Is it possible, using DataStage, to store a PDF document in a SQL Server database. If it is possible, what stage would I use to do this?

Many Thanks.

Posted: Thu Feb 12, 2004 8:35 am
by kcbland
You DO NOT want to EVER pass blobs, clobs, whatever thru an ETL tool. I hope I'm clear enough on this matter.

You should be passing tokens such as a filename in its place. This means that you don't have to juggle megabytes of data and pass it around. Think about the underlying mechanics of what's going on. You cannot use bulk loaders, you cannot use sequential (text files remember) files. Every byte of data has to pass thru the ETL pipeline. You do not have, and IMHO, should have, the ability to clobs/blobs in the tool.

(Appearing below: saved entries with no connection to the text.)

First-principles data

Ge<sub>2</sub>STe (No. 11), (010) surface plane, t<sub>film</sub> = 10.0 Å / DFT-HSE06 / electron affinity: 3.88 eV
Nb2C (P-3m1), Sb substituting for Nb, 1 in 18 / DFT-HSE06 / density of states within about 0.4 eV of the Fermi level: 0.265 states/eV per atom
PtRu<sub>2</sub>W (No. 63) / RPA@r2SCAN / formation energy: -0.26 eV per atom
AuSiSr (No. 187), Pb atom occupying a Si lattice site (PbSi), site fraction 1/8 / DFT-r2SCAN / lattice constant a: 4.359 Å / lattice constant c: 4.593 Å / mean distance from the doped site to its 3 nearest neighbours: 2.799 Å / change in volume per atom: 2.484 %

The etch step (*Si)3SiF + HCl(g) → (*Si)2SiClF + *SiH (HCl breaking the Si-Si back bond) on Si(111), with one F on each top Si atom (1.15 nm² cell) was studied in r2SCAN+rVV10, where its Si-Cl distance at the transition state (a bond that the reaction forms) equals 2.33 Å, its Si-H distance at the transition state (a bond that the reaction forms) equals 1.84 Å, its chlorine–hydrogen separation in the transition state for the bond that breaks equals 1.46 angstrom, its TS bond distance of the Si–Si bond cleaved in the reaction equals 2.77 angstrom and its transition-state imaginary frequency ν‡ (lower limit) equals 682 cm-1.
First-principles data

* rhombohedral PtNi2Si4 (space group R-3m), under 3 GPa: HSE06 density of states N(E) averaged over approximately E_F ± 0.2 eV 0.208 states/eV per atom
* PtIn2 (space group Fm-3m), +1.5% shear strain between [110] and [001]: HSE06 density of states N(E) averaged over approximately E_F ± 0.2 eV 0.331 states/eV per atom, Fermi-surface average of v_F 13.18 10⁵ m/s, E_strain 0.631 meV/atom, shear stress τ 0.706 GPa
* rhombohedral ordered Mg0.2Cd0.8Se (space group R3m), biaxially strained by +2.4% in the (0001) plane, cell otherwise fixed: PET-OMAD-S (machine-learned potential) lowest optical-branch frequency at the BZ center (negative for an imaginary mode) 25.51 cm⁻¹
* rhombohedral KCa2InBr6 (space group R3): HSE06 E_f -1.90 eV per atom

DFT results

When PtSr2TeO6 (C2/m) is calculated with PET-OMAD-S (machine-learned potential) (remark: without LO-TO splitting), the highest Γ-point phonon frequency is 674 cm-1.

* AgTlTe (Cmcm, No. 63): optB86b-vdW (remark: doubtful: it includes the strain energy of another functional's geometry) total-energy difference E − E_Pnma 13.07 meV atom⁻¹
First-principles data

| formula | symmetry | system | method | remark | mean electron effective mass [electron masses] |
|---|---|---|---|---|---|
| Sr$_{3}$AsSb | #59 | - | DFT-HSE06 | - | 0.49 |
| BaBi$_{2}$B$_{2}$O$_{7}$ | #155 | - | DFT-r2SCAN | - | 0.60 |
| Hf$_{2}$ZrS$_{4}$Se$_{2}$ | #5 | sheet, 3 layers thick | DFT-r2SCAN | doubtful | 0.46 |
| InGa$_{2}$AlO$_{6}$ | #15 | - | vdW-DF2 | - | 0.27 |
DFT results

Q: What does r²SCAN on rescaled PBEsol geometries give for a freestanding 0.46-nm-diameter nanowire oriented along the [110] direction of platinum (No. 225) (alternative magnetic configuration, 3 atoms per period, site moments of up to 0.38 μ_B totaling 0.98 μ_B) (remark: functionals differ widely on its moments; its moments gain little, and may vanish with more k-points)?
A: The relative energy per cell of 3 atoms (reference spin state: largest moment 0.75 μB, sum of moments 2.06 μB) is 0.030 eV.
First-principles data

crystal, space group, method, remark, formation energy [eV per atom]
AlNiPt, I4mm, BLYP, -, -0.64
TaWSi4, P4/mmm, LDA, doubtful: it includes the strain energy of another functional's geometry, -0.47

DFT results

r²SCAN+rVV10 predicts that ScTe3 (P21/m, monoclinic) has a unscreened plasma energy of free electrons of 3.20 eV, a least unscreened plasma energy over polarisations of 0.50 eV, a lowest plasmon of 17.13 eV, a sunlight absorbed by an opaque piece of 56 %, a daylight through a 10 nm film of 44 % and a width of hyperbolic range of 0.73 eV. r2SCAN meta-GGA gives ScHfRuZn (P4mm, tetragonal) a unscreened plasma energy of free electrons of 4.12 eV, a least unscreened plasma energy over polarisations of 3.81 eV, a lowest plasmon of 13.61 eV, a sunlight absorbed by an opaque piece of 48 %, a daylight through a 10 nm film of 21 % and a width of hyperbolic range of 0.00 eV. r2SCAN meta-GGA predicts that La3CuZn2 (P4/mmm, tetragonal) has a unscreened plasma energy of free electrons of 4.46 eV, a least unscreened plasma energy over polarisations of 4.26 eV, a lowest plasmon of 11.67 eV, a plasmonic quality −ε1/ε2 at 633 nm of 0.20, a sunlight absorbed by an opaque piece of 38 % and a daylight through a 10 nm film of 23 %. r2SCAN meta-GGA gives Ti5Ru6Sb (Immm, orthorhombic) a unscreened plasma energy of free electrons of 2.58 eV, a least unscreened plasma energy over polarisations of 2.34 eV, a lowest plasmon of 14.70 eV, a sunlight absorbed by an opaque piece of 44 %, a daylight through a 10 nm film of 12 % and a width of hyperbolic range of 0.00 eV. r2SCAN meta-GGA predicts that Pd7BiSb2 (I4/mmm) has a unscreened plasma energy of free electrons of 4.09 eV, a least unscreened plasma energy over polarisations of 3.31 eV, a plasmonic quality −ε1/ε2 at 633 nm of 0.36, a sunlight absorbed by an opaque piece of 36 %, a daylight through a 10 nm film of 31 % and a width of hyperbolic range of 0.00 eV. r2SCAN meta-GGA predicts that ordered Ba0.5Sr0.5Mg (P4/mmm, tetragonal) has a unscreened plasma energy of free electrons of 3.56 eV, a least unscreened plasma energy over polarisations of 3.20 eV, a lowest plasmon of 7.79 eV, a plasmonic quality −ε1/ε2 at 633 nm of 0.18, a sunlight absorbed by an opaque piece of 38 % and a daylight through a 10 nm film of 36 %. r2SCAN meta-GGA predicts that Ni2NbGa (P63/mmc, hexagonal) has a unscreened plasma energy of free electrons of 2.56 eV, a least unscreened plasma energy over polarisations of 2.01 eV, a lowest plasmon of 15.65 eV, a sunlight absorbed by an opaque piece of 46 %, a daylight through a 10 nm film of 12 % and a width of hyperbolic range of 0.00 eV. r2SCAN meta-GGA predicts that Dy2Cu12Ga5 (R-3m, rhombohedral) has a unscreened plasma energy of free electrons of 4.18 eV, a least unscreened plasma energy over polarisations of 3.87 eV, a lowest plasmon of 14.30 eV, a plasmonic quality −ε1/ε2 at 633 nm of 0.87, a sunlight absorbed by an opaque piece of 30 % and a daylight through a 10 nm film of 32 %.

You're going to have to deal with manually moving this type of data into the database. I would suggest preserving the token (filename) as a distinct column, and then after-load updating the data to move clobs/blobs into the database table.

Posted: Thu Feb 12, 2004 3:20 pm
by ray.wurlod
I second Ken's remarks. :idea:

If you must do it, pre-encode it with something that converts it to a text-compatible encoding, use Sequential File stages, don't attempt to transform it, and decode the resulting text file prior to bulk loading into SQL Server. Yuk.

Posted: Thu Feb 12, 2004 6:34 pm
by vmcburney
SQL Server has the ntext field which can accept text with up to 2 ^ 30 - 1 characters, which is just over 1 billion for those of you who, like me, can't compute those numbers in our heads. This should be sufficient if you want to encode your PDF files into a text stream. Something you can do quite easily in .Net. It's a pretty common technique when you want to stick a binary file, such as a PDF, into an XML object.

You have also got the BLOB data type but again you need something external to the ETL tool to read and write the BLOB. Have a look at this Microsoft support article on using .Net to do this:
http://support.microsoft.com/?id=326502

You can also leave your PDFs on the filesystem and put a link to them in the SQL Server database. This is the easiest approach but you've got issues with security and access.

Posted: Fri Feb 13, 2004 6:45 am
by ewartpm
Thanks guys, for the comments, it's much appreciated. I think I will go with the 'link' option and then take it from there.